Spring produce shipments along the southern tier of states contributed to a 9% uptick in spot market volumes, a common trend from April to May. Volumes were 34% higher than in May 2017, according to the Freight Index, with much of that increase due to a 69% spike in flatbed volumes year over year.

According to DAT, Flatbed demand has been unprecedented this year, bolstered by increased activity in the energy and construction sectors, and compounded by the tighter hours-of-service limitations that have affected every trucking segment since the implementation of the electronic logging device mandate.

As a result, flatbed rates have set new records. The national average flatbed rate for May was $2.73 per mile, an 8-cent increase over the April average and an all-time high. The national flatbed rate was 63 cents higher than in May 2017, which included a 14-cent increase in the average fuel surcharge from a year ago.

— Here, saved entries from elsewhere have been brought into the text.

{"formula": "amorphous HfO2 with a PbBi overlayer", "xc": "ML-r2SCAN meta-GGA", "remark": "a learned potential made the glass", "unrelaxed work of separation [J/m²]": 0.21}
{"formula": "Re3Ta on amorphous HfO2", "xc": "ML-r2SCAN meta-GGA", "remark": "a learned potential made the glass", "unrelaxed work of separation [J/m²]": 3.16}
{"formula": "amorphous SiO2 with a crystalline OsW overlayer", "xc": "ML-r2SCAN meta-GGA", "remark": "a learned potential made the glass", "unrelaxed work of separation [J/m²]": 1.51}
{"formula": "amorphous HfO2 with a crystalline Re3Ti overlayer", "xc": "ML-r2SCAN meta-GGA", "remark": "a learned potential made the glass", "unrelaxed work of separation [J/m²]": 3.17}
Output of a DFT surrogate for known or invented materials

When Cr5MnB2 (Pmmm, No. 47) is calculated with ML-DFT-r2SCAN, the E_f is -0.1 eV/atom.
When the (001) surface of NaUGeO5 (P21/m) is calculated with ML-r2SCAN+rVV10, the specific surface energy is 0.9 J/m^2.
When W incorporated on the Ta sublattice in LaTa3O9 (Pnma, No. 62) is calculated with ML-DD-RSH-CAM (remark: further charges may be stable), the acceptor level (−1/0) above E_v is 4.0 eV.
We ran ML-DFT-r2SCAN on KRaCaZrBiO7 (C2/c, No. 15) and found that its compression modulus is 118 GPa.
When NaY2Al7C7 (P-6m2, No. 187) is calculated with ML-DFT-r2SCAN, the compression modulus is 136 GPa.
We ran ML-DFT-r2SCAN on the (001) Ti19N20 surface (P-1, No. 2) and found that its WF is 2.8 eV.
We ran ML-r2SCAN+rVV10 with HSE06 band edges on the Td-MoTe2/1L-Sb2Te3 contact (remark: this method failed a lab check) and found that its Schottky barrier Φ_n is 0.3 eV.
When YCuF6 (R-3) is calculated with ML-DFT-r2SCAN, the compression modulus is 18 GPa.
When CaNb3Al2 (Pmma, No. 51) is calculated with ML-DFT-r2SCAN, the plasma energy is 3.2 eV.
We ran ML-r2SCAN+rVV10 on Si2SbAs3 (Pbam, No. 55) and found that its E_f is -0.1 eV/atom.
When the (10-11) surface of Cs12BaI14 (R-3) is calculated with ML-DFT-r2SCAN, the specific surface energy is 0.1 J/m^2.
When the (110) Ta2Ru5P surface (Pbam, No. 55) is calculated with ML-DFT-r2SCAN, the WF is 4.4 eV.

Machine-learning estimates for known or invented materials:

Y2O2Te (space group I4/mmm) by ML-r2SCAN+D4 → bulk modulus 88 GPa
AgIn5MgBaS10 (space group P21) by ML-r²SCAN → bulk modulus 38 GPa
Tl6Ge2O7 (space group P-3) by ML-r²SCAN → bulk modulus 20 GPa
Ca2Na2PBr9 (space group R-3) by ML-r²SCAN → bulk modulus 14 GPa
Tl3NbPuY2RbSe8 (space group Pca21) by ML-r2SCAN+rVV10 → bulk modulus 36 GPa
Hf8Al2Ni4Ir5Pt5 (space group R-3m) by ML-r²SCAN → bulk modulus 213 GPa
Zn8B12O25 (space group Cm) by ML-r2SCAN+rVV10 → bulk modulus 165 GPa
Y2Ga3Al3 (space group R-3m) by ML-r²SCAN → bulk modulus 77 GPa
LaTi9Zn14Pd14 (space group P42) by ML-r²SCAN → bulk modulus 137 GPa
calcium bismuth oxide (CaBi2O6) (space group P-31m) by ML-r²SCAN → bulk modulus 91 GPa
UGaGeIrPd (space group R3) by ML-r²SCAN → bulk modulus 141 GPa
Er2Ta12Al5Cr2Rh8 (space group P21) by ML-r²SCAN → bulk modulus 192 GPa
Zr2Pd2Ge (space group Cm) by ML-LDA → bulk modulus 166 GPa
intermetallic Hf2Zr7Rh2 (space group C2/m) by ML-r²SCAN → bulk modulus 112 GPa
Zr2Sc4Zn15Ga3 (space group Cmcm) by ML-r²SCAN → bulk modulus 99 GPa
samarium copper germanide (Sm2CuGe2) (space group C2/m) by ML-r²SCAN → bulk modulus 86 GPa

Estimates, from a fitted model

# ML-estimated atomic volume [Å³]
R-3 SrPH3C2O3 is 12.13
Se4Te is 27.8
Pr2As3Os17 is 15.54
AlCaFS4Si is 19.35
B3Ba3InO9 is 13.73
TlNiF3 is 13.78
PRbS3 is 27.3
P2Rb2Se6Te is 31.2
AlCsSe4Zn2 is 28.3
Br2C4Na2O4Pt is 19.34
PtC2O4B3H8Cl2 is 11.74
HNa5NiO4 is 13.14
Fe4Ag13Se4O12 is 15.42
R32 Bi4ErO12Y3 is 15.54
BaKP is 33.9
H6N2NaO3PSe is 11.22
KLi2Sb is 25.6
Pnma GdMn0.9Co0.1O3 is 11.67
HO3Sm5 is 18.29
AsBFeNa3P2 is 20.5
SrP2Ir2 is 18.57
C6Cl4O1.25S0.75 is 17.50
NaPO2F2 is 13.76
Br3Cs2FeO2Sr2 is 27.8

crystal & space group & case & functional & remark & result \\
\hline
monoclinic In2Te3 & Cc, #9 & indium vacancy (V_In) & ML-r²SCAN+rVV10 with HSE06 band edges & further charges may be stable & acceptor ionization energy (−1/0) 0.20 eV \\
hexagonal CaSc5(20-21) surface & P6/mmm, #191 & - & ML-r²SCAN+rVV10 & - & WF 3.21 eV \\
tetragonal Ba5Y8Mg4O21 & I4/m, #87 & - & ML-r²SCAN & without LO-TO splitting & highest phonon wavenumber at q = 0 (without LO–TO splitting) 637 cm-1 \\
orthorhombic LiBeCr3Si9N & Pbcm, #57 & neutral nitrogen vacancy (V_N), μ_N at the N-rich limit & ML-r²SCAN & - & energy of formation 3.30 eV \\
| formula | symmetry | system | functional | remark | result |
|---|---|---|---|---|---|
| 1L phosphorene/In (101) | - | - | ML-r2SCAN+rVV10 with HSE06 band edges | this method failed a lab check | Schottky barrier height for electrons 0.33 eV |
| Ir₆Nb₄Ti | P6̄c2, no. 188 | - | ML-PBEsol | - | estimated E_g 0.00 eV |
| AuTiZr₂ | P4₂/mmc, no. 131 | - | ML-r²SCAN | - | plasma frequency ω_p 2.81 eV |
| a-HfO₂–WMn interface | - | - | ML-r²SCAN | a learned potential made the glass | rigid work of separation 2.98 J/m2 |
| Ca₂O₈Ti₃ | C2/m, no. 12 | (1 1 1)-oriented surface | ML-r²SCAN | - | specific surface energy 0.85 J/m2 |
| magnesium selenide | P4/nmm, no. 129 | - | ML-HSE06 with spin-orbit coupling | - | estimated E_g 2.95 eV |
| Fe | R-3m | dilute Cu solute | ML-r2SCAN+rVV10 | - | enthalpy of dissolution of the solute from its elemental form 0.56 eV |
| 1L SnSe/Nb (110) | - | - | ML-r2SCAN+rVV10 with HSE06 band edges | this method failed a lab check | Schottky barrier height for electrons 0.73 eV |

| Crystal | Symmetry | Method | Cell volume per atom [Å³ per atom] |
|---|---|---|---|
| Pd2PtSe | Cmcm | ML-r²SCAN | 17 |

Formula  Symmetry  Case  Method  Remark  Transition level above valence band (+1/0) [eV]
Sr2AlSbO6  I4/m  Se on Sb's site  ML-HSE06  further charges may be stable  2.68
MoO3  P3  interstitial Mo  ML-r²SCAN with HSE06 band edges  further charges may be stable  3.21
orthorhombic SrSc₂O₄  #62  S replacing O (SO)  ML-r²SCAN with HSE06 band edges  further charges may be stable  0.93
Rb2MgFeH6  P-3m1  Rb vacancy  ML-DD-RSH-CAM  further charges may be stable  1.44
Cd4Te3S  Pmm2  Ru on Cd's site  ML-r²SCAN+rVV10 with HSE06 band edges  further charges may be stable  0.43
cubic Cs₂NaScF₆  #225  O replacing F (OF)  ML-HSE06  further charges may be stable  1.83
monoclinic Cu₂In₂Te₃S  #5  W replacing Cu (WCu)  ML-r²SCAN+rVV10 with HSE06 band edges  further charges may be stable  0.73
rhombohedral BAl₃O₆  #148  O vacancy (VO)  ML-HSE06  further charges may be stable  4.31
orthorhombic PtGeSe  #29  Cl replacing Se (ClSe)  ML-r²SCAN with HSE06 band edges  further charges may be stable  0.81
trigonal HfSe₂  #164  Ni replacing Hf (NiHf)  ML-HSE06  further charges may be stable  0.01
PtSi3P2  P1  Se on P's site  ML-r²SCAN with HSE06 band edges  further charges may be stable  0.97
orthorhombic Cu₂HgGeS₄  #31  Sb replacing Ge (SbGe)  ML-HSE06  further charges may be stable  0.93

# Learned estimates of DFT results for possibly hypothetical materials (not first-principles results)

Task: estimate the ML-r2SCAN meta-GGA result for C9H7AgN2 (P2_1, no. 4).
Answer: refractive index 1.8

Output of a DFT surrogate.

Crystal; Space group; System; Method; Remark; Result
Fe3Zn10; Fmm2; (001) surface; ML-r2SCAN; -; surface energy 1.26 J/m²
LaAgTeS; R-3m; interstitial Ag; ML-r2SCAN+rVV10 with HSE06 band edges; further charges may be stable; transition level above valence band (+1/0) 2.01 eV
Ti2Y2Ge2N; #139; -; ML-r2SCAN; -; bulk modulus 115 GPa
Sc2NaKCl8; #10; -; ML-r2SCAN+rVV10; -; hole mass 4.7 m_e
V3Tl2CsO6F6; #15; temperature: 300; ML-r2SCAN; -; mean lattice thermal conductivity with one isotope of each element at 300 K by the Boltzmann equation in r2SCAN 0.65 W/(m K)
Pb3Mn9S2; #164; (11-20) surface plane; ML-r2SCAN; -; surface energy 0.73 J/m²
3C-Ag; -; dilute solid solution of indium; ML-r2SCAN; -; heat of solution from its element -0.28 eV
Zn3Ca3AsN2; #44; V_{N}⁰, N-rich chemical potentials; ML-r2SCAN+rVV10; -; formation energy 1.80 eV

{"compound": "a-Al–Si–Zr–O–N (35.3 at.% Al, 6.5 at.% Si, 1.7 at.% Zr, 30.5 at.% O and 26 at.% N)", "method": "ML-r2SCAN", "remark": "a learned potential made the glass", "ε(0)": 10}
{"compound": "a-Si–B–Al–O–N (21.2 at.% Si, 11.2 at.% B, 7.6 at.% Al, 38.4 at.% O and 21.6 at.% N)", "method": "ML-r2SCAN", "remark": "a learned potential made the glass", "ε(0)": 5.7}
{"compound": "a-Zr23.6La11.6O64.7", "method": "ML-r2SCAN", "remark": "a learned potential made the glass", "ε(0)": 24}
{"compound": "a-Sn14.5In12Si8.8O64.7", "method": "ML-r2SCAN", "remark": "a learned potential made the glass", "ε(0)": 12}
{"compound": "amorphous Si60Ba20Al11La9 oxynitride with 15% N", "method": "ML-r2SCAN", "remark": "a learned potential made the glass", "ε(0)": 9}
{"compound": "a-Si–Ca–O–N (30.6 at.% Si, 11.3 at.% Ca, 29 at.% O and 29 at.% N)", "method": "ML-r2SCAN", "remark": "a learned potential made the glass", "ε(0)": 9}
{"compound": "a-Zr18.9Sr15.1Ta3.8O62.3", "method": "ML-r2SCAN", "remark": "a learned potential made the glass", "ε(0)": 18}
{"compound": "amorphous Al45Zn34W21 oxide", "method": "ML-r2SCAN", "remark": "a learned potential made the glass", "ε(0)": 10}
{"compound": "amorphous As46Ga40Se14", "method": "ML-r2SCAN", "remark": "a learned potential made the glass", "ε(0)": 16}
{"compound": "a-Al–La–O–N (36.7 at.% Al, 8.1 at.% La, 31.5 at.% O and 23.8 at.% N)", "method": "ML-r2SCAN", "remark": "a learned potential made the glass", "ε(0)": 13}
{"compound": "a-TiTe (atomic ratio Ti:Te = 55:45)", "method": "ML-r2SCAN", "remark": "a learned potential made the glass", "ε(0)": 19}
{"compound": "a-Si–B–O–N (28.8 at.% Si, 10.7 at.% B, 34.5 at.% O and 26 at.% N)", "method": "ML-r2SCAN", "remark": "a learned potential made the glass", "ε(0)": 5.2}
# Values estimated by a neural network for possibly hypothetical materials (not simulated directly)

| crystal | space group | case | functional | remark | result |
|---|---|---|---|---|---|
| Sc5Si3/Si(100) interface, with Mo segregated at the interface | - | - | ML-r²SCAN with HSE06 band edges | this method failed a lab check | E_c − E_F at the interface 0.19 eV |
| W3ZrRb2O12 | No. 5 | - | ML-r²SCAN | - | ΔH_f -2.60 eV per atom |
| Al0.375Ga0.625As0.5625Sb0.4375/AlAs0.25Sb0.75 on InP(001) | - | - | ML-HSE06 + spin-orbit coupling | this method failed a lab check | conduction band discontinuity ΔE_c (positive if higher in AlAs0.25Sb0.75) 0.08 eV |
| YLi3B2N4 | No. 164 | - | ML-r²SCAN | - | ΔH_f -1.21 eV per atom |
| Be0.9Hf0.1O1.1/Ge | - | - | ML-r²SCAN with hybrid band edges | a learned potential made the glass; this method failed a lab check | conduction band offset (CBO, Be0.9Hf0.1O1.1 relative to Ge) 3.78 eV |
| LiLaHf2In2SiB3 | C2/m | (001) surface | ML-PBEsol | - | surface energy 0.62 J/m^2 |
| FeHf2Si6 | No. 123 | - | ML-r²SCAN | - | compression modulus 150 GPa |
| AlV2TiB2 | No. 194 | neutral v_Ti, Ti-rich | ML-r²SCAN | - | defect formation enthalpy ΔH_f 5.03 eV |
| antimony triselenide | No. 12 | F_Se | ML-r²SCAN+rVV10 with HSE06 band edges | further charges may be stable | acceptor ionization energy (1−/0) 0.75 eV |
| Al15Au3Cu2La5 | No. 2 | - | ML-r²SCAN | - | compression modulus 87 GPa |
| TaSc5O4 | No. 12 | - | ML-r²SCAN | - | ρ(300 K) 73 μΩ-cm |
| Fr3PtCl5 | P4/mbm | - | ML-r²SCAN+rVV10 | - | estimated band gap 2.50 eV |
| HfTi4Zn | P4/mmm | - | ML-r²SCAN | - | unscreened plasma frequency 3.37 eV |
| MoIn4Se8 | No. 160 | - | ML-r²SCAN+rVV10 | - | isotopically pure average lattice thermal conductivity at 300 K (r2SCAN, BTE) 1.82 W/(m·K) |
| Cu2RuNi9 | No. 164 | (0001) facet | ML-RPBE | - | H adsorption energy (RPBE) -0.45 eV |
| 30.1Ta2O5–49.6SiO2–14.3Al2O3–6Y2O3 glass (mol%) | - | - | ML-HSE06 | a learned potential made the glass | estimated electronic gap counting tail states 4.98 eV |
| Rb2U3O14Te2 | No. 2 | - | ML-HSE06 | - | electronic dielectric constant 3.36 |
| InGaP2(112) [zincblende (110)]/4H SiC(10-10) | - | - | ML-r²SCAN+rVV10 | this method failed a lab check | interface separation energy 2.23 J/m^2 |
| Sn3Ca2O8 | No. 12 | - | ML-r²SCAN | - | isotopically pure average lattice thermal conductivity at 300 K (r2SCAN, BTE) 11.0 W/(m·K) |
| Pt2Tl3Dy12Na9Cl32 | No. 99 | - | ML-r²SCAN+rVV10 | - | m_e* 2.02 m_0 |
| Ga6In2Eu3Yb | No. 164 | (01-11) facet | ML-r²SCAN | - | WF 3.38 eV |
| C6H12N4O6 | No. 14 | - | ML-r²SCAN+rVV10 | - | ΔH_f -0.56 eV per atom |
| amorphous Si86Mo14 oxide | - | - | ML-r²SCAN+rVV10 | a learned potential made the glass | density ρ 2.60 g/cm^3 |
| CsTeO3F | P21/c | - | ML-r²SCAN | - | m_e* 0.74 m_0 |
| PdRaTeO6 | No. 149 | - | ML-r²SCAN+U and HSE06 | - | electronic dielectric constant 4.12 |
| Ba2Sr5Pb3P2 | I4/mmm | - | ML-r²SCAN+rVV10 | - | estimated band gap 0.00 eV |
| Pb3Cd8Mg2As17 | No. 5 | - | ML-r²SCAN+rVV10 | - | compression modulus 48.8 GPa |
| GaAcO3 | No. 221 | carriers: holes | ML-HSE06 with spin-orbit coupling where it matters, averaged at 300 K, over all directions | - | average effective mass of holes with the HSE06 hybrid functional 1.52 m_0 |
| triclinic magnesium pyroborate | - | Al_B | ML-HSE06 | further charges may be stable | E(0/1+) - E_VBM 0.87 eV |
| Ga9Cu2Nb | No. 141 | - | ML-r²SCAN | - | estimated band gap 0.00 eV |
| AuCoRbKO4 | No. 2 | - | ML-r²SCAN+U | - | compression modulus 37.1 GPa |
| PaSnCuCl6 | No. 163 | - | ML-r²SCAN+rVV10 | - | m_e* 26.1 m_0 |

| crystal | space group | case | theory | remark | VBM depth below vacuum [eV] |
|---|---|---|---|---|---|
| Rb2Ti2O5 (rubidium dititanate) | C2/m | (001) slab | ML-DFT (r2SCAN) | - | 4.99 |
| Mg2ZnO3 (110) | I4/mmm | - | ML-DFT (r2SCAN) | - | 4.93 |
| Sc2SiO5 (scandium oxyorthosilicate) | Pnma | (210) slab | ML-r2SCAN+U+rVV10 | - | 7.25 |
| Li3InAs2 (110) | I-42d | - | ML-DFT (r2SCAN) | - | 4.39 |
| Be7C2N2 (210) | Pmma | - | ML-DFT (r2SCAN) | - | 3.90 |
| HgCdTeSe (111) | P-1 | - | ML-r2SCAN+rVV10 | - | 5.52 |
| Si2Ge4Pt3O18 (10-11) | P-31m | - | ML-DFT (r2SCAN) | - | 7.07 |
| SrTb2Te2Se2 (21-30) | P6_122 | - | ML-DFT (r2SCAN) | 4f levels left out | 5.26 |
| NaSrAs (001) | P4/nmm | - | ML-r2SCAN+rVV10 | - | 2.65 |
| SrCuScSe2S (131) | Cmcm | - | ML-DFT (r2SCAN) | - | 4.43 |
| Gd2MoO6 (42-1) | C2/c | - | ML-r2SCAN+U | - | 6.28 |
| SrCaTiGeO6 | P-1 | (001) surface | ML-DFT (r2SCAN) | - | 5.44 |
| Pb2TiO6 (010) | C2/c | - | ML-r2SCAN+rVV10 | - | 7.48 |
| K2Li3Fe5O10 (100) | Pmmn | - | ML-r2SCAN+U+rVV10 | - | 4.00 |
| Sr3O2S (01-12) | P-3m1 | - | ML-r2SCAN+rVV10 | - | 3.90 |
| AgHgInTe3 (010) | Cm | - | ML-r2SCAN+rVV10 | - | 5.22 |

Estimates, from a fitted model

Property summary for Yb0.3Pt0.24Pd3.76Sb12 (space group Im-3): ML-estimated coefficient of linear thermal expansion, 16 10⁻⁶/K. Property summary for LiN: ML-estimated coefficient of linear thermal expansion, 32 10⁻⁶/K. Property summary for BaSi<sub>4</sub>N<sub>6</sub>: ML-estimated coefficient of linear thermal expansion, -3.6 10⁻⁶/K.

## a-SiO2/(B,Pm)Ox/a-HfO2 (B:Pm = 50:50 in the interlayer)
ML-r²SCAN results
remark: a learned potential made the glass; this method failed a lab check; the HfO2 is largely crystalline
Vt shift: -0.371 V

## amorphous SiO2/HfO2 with an oxide layer of 75% Ac and 25% Be
ML-r²SCAN results
remark: a learned potential made the glass; this method failed a lab check; the HfO2 is largely crystalline
Vt shift: -0.493 V

## a-SiO2/(Sc,Pb)Ox/a-HfO2 (Sc:Pb = 75:25 in the interlayer)
ML-r²SCAN results
remark: a learned potential made the glass; this method failed a lab check; the HfO2 is largely crystalline
Vt shift: -0.342 V

## a-SiO2/(W,Pr)Ox/a-HfO2 (W:Pr = 75:25 in the interlayer)
ML-r²SCAN results
remark: a learned potential made the glass; this method failed a lab check; the HfO2 is largely crystalline
Vt shift: -0.310 V

## a-SiO2/(Sc,Lu)Ox/a-HfO2 (Sc:Lu = 75:25 in the interlayer)
ML-r²SCAN results
remark: a learned potential made the glass; this method failed a lab check; the HfO2 is largely crystalline
Vt shift: -0.145 V

## a-SiO2/(C,Y)Ox/a-HfO2 (C:Y = 50:50 in the interlayer)
ML-r²SCAN results
remark: a learned potential made the glass; this method failed a lab check; the HfO2 is largely crystalline
Vt shift: -0.421 V

## amorphous SiO2/HfO2 with an oxide layer of 75% Rb and 25% V
ML-r²SCAN results
remark: a learned potential made the glass; this method failed a lab check; the HfO2 is largely crystalline
Vt shift: -1.610 V

## amorphous SiO2/HfO2 interface with 3.6×10¹⁴ germanium atoms per cm² added as an oxide layer
ML-r²SCAN results
remark: a learned potential made the glass; this method failed a lab check; the HfO2 is largely crystalline
Vt shift: -0.060 V

## a-SiO2/(La,Sr)Ox/a-HfO2 (La:Sr = 50:50 in the interlayer)
ML-r²SCAN results
remark: a learned potential made the glass; this method failed a lab check; the HfO2 is largely crystalline
Vt shift: -0.957 V

## a-SiO2/(W,Pb)Ox/a-HfO2 (W:Pb = 75:25 in the interlayer)
ML-r²SCAN results
remark: a learned potential made the glass; this method failed a lab check; the HfO2 is largely crystalline
Vt shift: -0.447 V

## a-SiO2/(Ra,Th)Ox/a-HfO2 (Ra:Th = 50:50 in the interlayer)
ML-r²SCAN results
remark: a learned potential made the glass; this method failed a lab check; the HfO2 is largely crystalline
Vt shift: -0.789 V

## a-SiO2/(Ge,Nb)Ox/a-HfO2 (Ge:Nb = 75:25 in the interlayer)
ML-r²SCAN results
remark: a learned potential made the glass; this method failed a lab check; the HfO2 is largely crystalline
Vt shift: -0.105 V

## a-SiO2/(Li,Mg)Ox/a-HfO2 (Li:Mg = 50:50 in the interlayer)
ML-r²SCAN results
remark: a learned potential made the glass; this method failed a lab check; the HfO2 is largely crystalline
Vt shift: -0.658 V

## a-SiO2/(W,Cs)Ox/a-HfO2 (W:Cs = 75:25 in the interlayer)
ML-r²SCAN results
remark: a learned potential made the glass; this method failed a lab check; the HfO2 is largely crystalline
Vt shift: -0.861 V

## amorphous SiO2/HfO2 with an oxide layer of 75% Li and 25% Cs
ML-r²SCAN results
remark: a learned potential made the glass; this method failed a lab check; the HfO2 is largely crystalline
Vt shift: -1.398 V

## amorphous SiO2/HfO2 with an oxide layer of 75% Rb and 25% Al
ML-r²SCAN results
remark: a learned potential made the glass; this method failed a lab check; the HfO2 is largely crystalline
Vt shift: -1.631 V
Properties predicted by machine learning (not calculations):

| formula | functional | remark | electron injection barrier [eV] |
|---|---|---|---|
| P6/mmm YGa2(10-11) contact on R-3m NaRhO2(10-14) | ML-r2SCAN+rVV10 with HSE06 band edges | this method failed a lab check | 1.73 |
| I41md NbAs(101) contact on Fm-3m SrS(100) | ML-r2SCAN+rVV10 with HSE06 band edges | this method failed a lab check | 0.88 |
| Pnma NiSi(011) contact on Cmcm InPO4(001) | ML-r2SCAN+rVV10 with HSE06 band edges | this method failed a lab check | 1.67 |
| Im-3m Nb(110) contact on Fm-3m GeTe(100) | ML-r2SCAN+rVV10 with HSE06 band edges | this method failed a lab check | 0.33 |
| P63/mmc Ru2B3(10-12) contact on Fm-3m CaS(100) | ML-r2SCAN+rVV10 with HSE06 band edges | this method failed a lab check | 1.15 |
| Pm-3m HoTl(110) contact on P-3m1 SnS2(0001) | ML-r2SCAN+rVV10 with HSE06 band edges | this method failed a lab check; 4f levels left out | 0.49 |
| Cmcm LaRh(010) contact on I41/amd TiO2(101) | ML-r2SCAN+rVV10 with HSE06 band edges | this method failed a lab check | 0.11 |
| P21/m MoTe2(001) contact on R-3 ZnTiO3(0001) | ML-r2SCAN+rVV10 with HSE06 band edges | this method failed a lab check | 2.81 |
| P63/m Nb3Te4(11-20) on Fd-3m C(111), fit 4 | ML-r2SCAN+rVV10 with HSE06 band edges | this method failed a lab check | 3.86 |
| Fm-3m TaC(100) on Pm-3m Ca3BiN(110) | ML-r2SCAN+rVV10 with HSE06 band edges | this method failed a lab check | 1.02 |
| Cmcm Pd3Te2(010) contact on Fm-3m PbS(100) | ML-r2SCAN+rVV10 with HSE06 band edges | this method failed a lab check | 0.11 |
| P4/mmm TiAl(001) contact on R-3m RbPrSe2(0001) | ML-r2SCAN+rVV10 with HSE06 band edges | this method failed a lab check; 4f levels left out | 2.49 |
| Fm-3m YP(100) contact on C2/c Y2GeO5(10-1) | ML-r2SCAN+rVV10 with HSE06 band edges | this method failed a lab check | 1.75 |
| Pmmn Cu3Al(021) on I4/mmm Ca4Sb2O(001) | ML-r2SCAN+rVV10 with HSE06 band edges | this method failed a lab check | 0.55 |
| Fm-3m Au(100) contact on P3121 GeO2(10-11) | ML-r2SCAN+rVV10 with HSE06 band edges | this method failed a lab check | 2.05 |
| Fm-3m Co2FeAl(111) contact on Fd-3m Ca2Ta2O7(110) | ML-r2SCAN+rVV10 with HSE06 band edges | this method failed a lab check | 1.28 |
| Fm-3m Al(100) contact on P-4m2 InGaP2(100) [zincblende (110)] | ML-r2SCAN+rVV10 with HSE06 band edges | this method failed a lab check | 0.77 |
| I4/mmm In(001) contact on F-43m GaAs(100) | ML-r2SCAN+rVV10 with HSE06 band edges | this method failed a lab check | 0.85 |
| Fm-3m TiN(100) contact on I4/mmm SnF4(001) | ML-r2SCAN+rVV10 with HSE06 band edges | this method failed a lab check | 0.04 |
| Fm-3m Al(100) contact on R3m RbIO3(11-20) | ML-r2SCAN+rVV10 with HSE06 band edges | this method failed a lab check | 1.05 |
| I41md NbP(001) on P42/mbc PdSe(100) | ML-r2SCAN+rVV10 with HSE06 band edges | this method failed a lab check | 0.18 |
| I4/mmm TiAl3(001) contact on C2/c GdNbO4(010) | ML-r2SCAN+rVV10 with HSE06 band edges | this method failed a lab check; 4f levels left out | 0.73 |
| P213 CoSi(110) contact on Pna21 ZnCl2(010) | ML-r2SCAN+rVV10 with HSE06 band edges | this method failed a lab check | 2.16 |
| Pm-3m HoRh(100) contact on P63/mmc WS2(0001) | ML-r2SCAN+rVV10 with HSE06 band edges | this method failed a lab check; 4f levels left out | 0.62 |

The peak shipping season out of Florida helped push the average reefer rate to $2.52 per mile, 10 cents higher than the previous month’s average and 50 cents higher than last year. Spring harvests contributed to tighter truckload capacity for dry van freight as well, which pushed the average van rate up to $2.16 per mile in May. That rate was 1 cent higher than the April average and a 47-cent increase from May 2017.

“Seasonal demand kept truckload capacity tight across the southern half of the country,” said DAT industry analyst Mark Montague. “We can expect the high volumes and strong market conditions to keep rates elevated through June and beyond.”